Abstract

I n December 1947 a group of Lutheran women founded the Ecumenical Sisterhood of Mary—the name was changed in 1965 to the Evangelical ( evangelisch ) Sisterhood. They were core members of a Bible study group. The central focus was dynamite—repentance for the guilt of all Germans for the Holocaust of the Jews. The founders were strong minded, somewhat authoritarian, and determined that Germany should face its guilt. The leader was Klara Schlink, who took the name Mother Basilea. She was convinced that the bombing of her home city, Darmstadt, was a sign of God’s displeasure. This book is their story, a product of George Faithful’s dissertation from Saint Louis University, and covers a wide range of issues. Church historians will note the assessment that acceptance by the Lutheran church of complicity in the Holocaust was very slow in emerging, and that reluctantly. Faithful points out that the two early Declarations of Guilt by the church (Stuttgart in 1945 and Darmstadt in 1947) were feeble, unpopular, and weak. Neither mentioned the Holocaust. So in terms of Germany coming to terms with the past, the Sisterhood was way out in front.

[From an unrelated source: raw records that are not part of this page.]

Relaxed structures: MgAg6Al

In MgAg6Al, every Mg atom was replaced by Cd or In. Each began in the structure of MgAg6Al, and the atoms and the lattice relaxed within its symmetry.

MgAg6Al (P4/mmm), relaxed in rev-vdW-DF2 (VASP):
{"group": "P4/mmm", "cell": {"a": 5.766, "c": 4.102}, "sites": [["Ag", "2f", 0, 0.5, 0], ["Ag", "4k", 0.2528, 0.2528, 0.5], ["Al", "1c", 0.5, 0.5, 0], ["Mg", "1a", 0, 0, 0]]}

MgAg6Al (P4/mmm), relaxed in r2SCAN+D3(BJ) (VASP):
{"group": "P4/mmm", "cell": {"a": 5.712, "c": 4.077}, "sites": [["Ag", "2f", 0, 0.5, 0], ["Ag", "4k", 0.2528, 0.2528, 0.5], ["Al", "1c", 0.5, 0.5, 0], ["Mg", "1a", 0, 0, 0]]}

MgAg6Al (P4/mmm), relaxed in rMS-RPBEl (VASP):
{"group": "P4/mmm", "cell": {"a": 5.778, "c": 4.092}, "sites": [["Ag", "2f", 0, 0.5, 0], ["Ag", "4k", 0.2542, 0.2542, 0.5], ["Al", "1c", 0.5, 0.5, 0], ["Mg", "1a", 0, 0, 0]]}

CdAg6Al (P4/mmm), relaxed in r2SCAN (our DFT code):
{"group": "P4/mmm", "cell": {"a": 5.905, "c": 3.973}, "sites": [["Ag", "2f", 0, 0.5, 0], ["Ag", "4k", 0.2572, 0.2572, 0.5], ["Al", "1c", 0.5, 0.5, 0], ["Cd", "1a", 0, 0, 0]]}

CdAg6Al (P4/mmm), relaxed in PBEsol (our DFT code):
{"group": "P4/mmm", "cell": {"a": 5.842, "c": 3.935}, "sites": [["Ag", "2f", 0, 0.5, 0], ["Ag", "4k", 0.2567, 0.2567, 0.5], ["Al", "1c", 0.5, 0.5, 0], ["Cd", "1a", 0, 0, 0]]}

CdAg6Al (P4/mmm), relaxed in rev-vdW-DF2 (VASP):
{"group": "P4/mmm", "cell": {"a": 5.913, "c": 3.966}, "sites": [["Ag", "2f", 0, 0.5, 0], ["Ag", "4k", 0.2573, 0.2573, 0.5], ["Al", "1c", 0.5, 0.5, 0], ["Cd", "1a", 0, 0, 0]]}

InAg6Al (P4/mmm), relaxed in PBEsol (our DFT code):
{"group": "P4/mmm", "cell": {"a": 5.851, "c": 3.97}, "sites": [["Ag", "2f", 0, 0.5, 0], ["Ag", "4k", 0.2576, 0.2576, 0.5], ["Al", "1c", 0.5, 0.5, 0], ["In", "1a", 0, 0, 0]]}

InAg6Al (P4/mmm), relaxed in rev-vdW-DF2 (VASP):
{"group": "P4/mmm", "cell": {"a": 5.921, "c": 4.001}, "sites": [["Ag", "2f", 0, 0.5, 0], ["Ag", "4k", 0.2582, 0.2582, 0.5], ["Al", "1c", 0.5, 0.5, 0], ["In", "1a", 0, 0, 0]]}

InAg6Al (P4/mmm), relaxed in r2SCAN+D3(BJ) (VASP):
{"group": "P4/mmm", "cell": {"a": 5.886, "c": 3.952}, "sites": [["Ag", "2f", 0, 0.5, 0], ["Ag", "4k", 0.2581, 0.2581, 0.5], ["Al", "1c", 0.5, 0.5, 0], ["In", "1a", 0, 0, 0]]}

InAg6Al (P4/mmm), relaxed in rMS-RPBEl (VASP):
{"group": "P4/mmm", "cell": {"a": 5.913, "c": 3.996}, "sites": [["Ag", "2f", 0, 0.5, 0], ["Ag", "4k", 0.2583, 0.2583, 0.5], ["Al", "1c", 0.5, 0.5, 0], ["In", "1a", 0, 0, 0]]}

Similarly the author uses the latest scholarship (with an excellent bibliography) to assert that the so-called ‘church struggle’ was actually an internal disagreement within the Lutheran church and not about resistance to the National Socialist programme. While the German Christian movement wanted close cooperation with the Party, the Confessing Church grouping thought their theology had gone awry, but had no fundamental disagreement with the government, and made no defence of the Jews.